“It’s a thin line between love and hate…”
– The Persuaders
Happy Valentine’s Day!
Let me use this occasion to confess that I am conflicted: I both love and hate the term ‘Big Data’.
I detest ‘Big Data’ for the simple reason that it has become so pervasive and so overused as to be rendered meaningless (perhaps even more so than ‘cloud computing’).
Some companies believe that if they simply sprinkle some ‘Big Data pixie dust’ on their marketing material, the skies will open, and they will be showered with new customers and new revenue.
Instead, market confusion reigns and overall vendor credibility gets a little more diluted.

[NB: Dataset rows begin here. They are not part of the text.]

First-principles data

ordered RbTa0.5Nb0.5O3 (No. 225), in the K2TaNbO6 lattice | GW (G0W0 from PBE) | calculated VBM–CBM gap 2.68 eV
antimony tribromide (No. 12), -0.8% uniaxial deformation along [100] | HSE06@PBE | calculated VBM–CBM gap 2.86 eV
ordered TiSi0.5Ge0.5 (No. 47), +1.5% biaxial strain in (001), no Poisson relaxation | PBEsol | calculated VBM–CBM gap 0.00 eV
Al7 Ni1 Pt2 Ru4 (No. 99), under 12 GPa | LDA | calculated VBM–CBM gap 0.00 eV
Ba2 Hf1 O4 (No. 139) | GW (G0W0 from PBEsol) | calculated VBM–CBM gap 4.88 eV
ordered Ga1.5Al0.5NP (No. 8), -1.6% uniaxial deformation along [010] | LDA | calculated VBM–CBM gap 0.00 eV
Rh2 Ti1 Zn1 (No. 225) | WC | calculated VBM–CBM gap 0.00 eV
Hf1 S4 Sn1 (No. 156) | HSE06 | calculated VBM–CBM gap 1.86 eV
Li7 Se6 Ta1 (No. 146) | HSE06@PBE | calculated VBM–CBM gap 1.68 eV
ordered AlIn0.5Ga0.5O3 (No. 187) | HSE06@PBE | calculated VBM–CBM gap 3.35 eV
S6 Sn1 Zn5 (No. 156) | HSE06+D3(BJ) | calculated VBM–CBM gap 0.98 eV
ordered Ge0.4Si0.6 (No. 44) | HSE03 | calculated VBM–CBM gap 0.82 eV
Bi2 La1 Li3 (No. 164), +2% biaxial strain in (0001), no Poisson relaxation | RPBE | calculated VBM–CBM gap 0.29 eV
ordered GaAs0.6Sb0.4 (No. 160) | PBEsol | calculated VBM–CBM gap 0.00 eV [expt.: GaAs0.6Sb0.4 (alloy, F-43m): band gap 0.95 eV (298 K, E0 transition; flash-evaporated films and bulk samples, optical measurement)]
paraelectric lithium niobate | r2SCAN | calculated VBM–CBM gap 2.99 eV [expt.: LiNbO3 (ferroelectric, R3c): optical gap 3.78 eV (direct, optical absorption)]
ordered In0.5Al0.5N (No. 156), +2% uniaxial deformation along [0001] | PBE | calculated VBM–CBM gap 0.70 eV [expt.: In0.5Al0.5N (alloy, wurtzite, P63mc): optical gap 2.56 eV (film, sputtered on sapphire, degenerate n-type 10^20-10^21 cm-3, Burstein-Moss shifted)]
titanium dioxide(B) (No. 12) | HSE03 | calculated VBM–CBM gap 4.05 eV [expt.: band gap 3.0 eV (TiO2 (B), n-type)]
MgGeN2 (P3m1), +3% uniaxial strain along [0001] | HSE06@PBE | calculated VBM–CBM gap 1.46 eV [expt.: MgGeN2 (Pna21): band gap 4.28 eV (film, optical transmittance)]
ordered In0.5Al0.5Sb (No. 160), under 2 GPa | PBE+SOC | calculated VBM–CBM gap 0.19 eV
Ge6 N11 Y3 (No. 100) | rev-vdW-DF2 | calculated VBM–CBM gap 2.76 eV
Be3 O4 Zn1 (No. 6) | GW (G0W0 from PBE) | calculated VBM–CBM gap 6.13 eV
Bi2 Sb4 Te9, free-standing 2D crystal, isotropic in-plane strain of +2% | rSCAN | calculated VBM–CBM gap 0.71 eV
cubic perovskite potassium magnesium hydride, +1.5% biaxial strain in (001), no Poisson relaxation | PBE+D3 | calculated VBM–CBM gap 2.31 eV
rock-salt cadmium sulfide | r2SCAN | calculated VBM–CBM gap 0.73 eV [expt.: CdS (P63mc): band gap 2.5 eV]
Ag2 In1 Mg1 (No. 225) | vdW-DF-C09 | calculated VBM–CBM gap 0.00 eV
KLaHfTiO6 (F-43m) | r2SCAN | calculated VBM–CBM gap 2.90 eV
NiMo (P-6m2) | WC | calculated VBM–CBM gap 0.00 eV
Nb1 O4 W1 (No. 65), +1.6% uniaxial deformation along [010] | PBE | calculated VBM–CBM gap 0.00 eV
Ba2AlTaO6 (P4/mmm) | HSE06 | calculated VBM–CBM gap 2.21 eV
ordered PbGe0.5Si0.5O4 (No. 35), (010) in-plane biaxial strain of +1% | PBEsol | calculated VBM–CBM gap 0.00 eV
monoclinic cesium hydrogen sulfate, (100) in-plane biaxial strain of -0.5% | HSE06@PBE | calculated VBM–CBM gap 7.21 eV
Be12 Mn1 (No. 139), in the Be12Ti lattice | PBEsol | calculated VBM–CBM gap 0.00 eV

So why do I love ‘Big Data’?
Like it or not, there is no better term to describe the complexities associated with managing and leveraging today’s data. So even though I wince a little every time I use the term, I struggle to clearly and succinctly communicate the set of challenges and opportunities new companies and technologies are seeking to address.
So what is ‘Big Data’?
While definitions vary, I prefer Wikipedia’s. It is not that previous technologies and solutions are incapable of handling today’s data. The problem is that managing and exploiting data with these technologies has become costly and awkward (requiring what I deem as ‘unnatural acts’ and herculean effort on the part of IT and operations).
Regardless of your definition, the sooner we accept ‘Big Data’ as fact, the more we can focus on identifying solutions and opportunities and less on the term itself.
How do you feel about ‘Big Data’?
One piece of my definition of Big Data is “Too big to move.” For data profiling, some kinds of data cleansing, and a lot of aggregation for analytics etc., the idea of actually moving the data to a different system where it is processed en masse and then the result somehow moved back is just unworkable. That’s the “herculean feat” that caught my attention when I was trying to articulate the advantages of “ETL vs .ELT” (you can guess which side Oracle was on in that debate). I think the consensus is that the ETL engine is dying off in the age of Big Data, partly because if you have to move it and crunch it in batch, you’re probably doing it in Hadoop; and partly because if you can get away with not moving it, e.g. if it’s in an MPP columnar relational database and you want to do some aggregation, you can probably crunch it mostly in place and at worst move the much smaller results.
Thanks for the comment. Data inertia is definitely an issue. I see two potential scenarios here: 1) ELT (as you mentioned); and/or 2) discreet ETL based on specific task at hand. For the latter, universal indexing and search capabilities will be key to understand what data is available/useful to extract for a given job.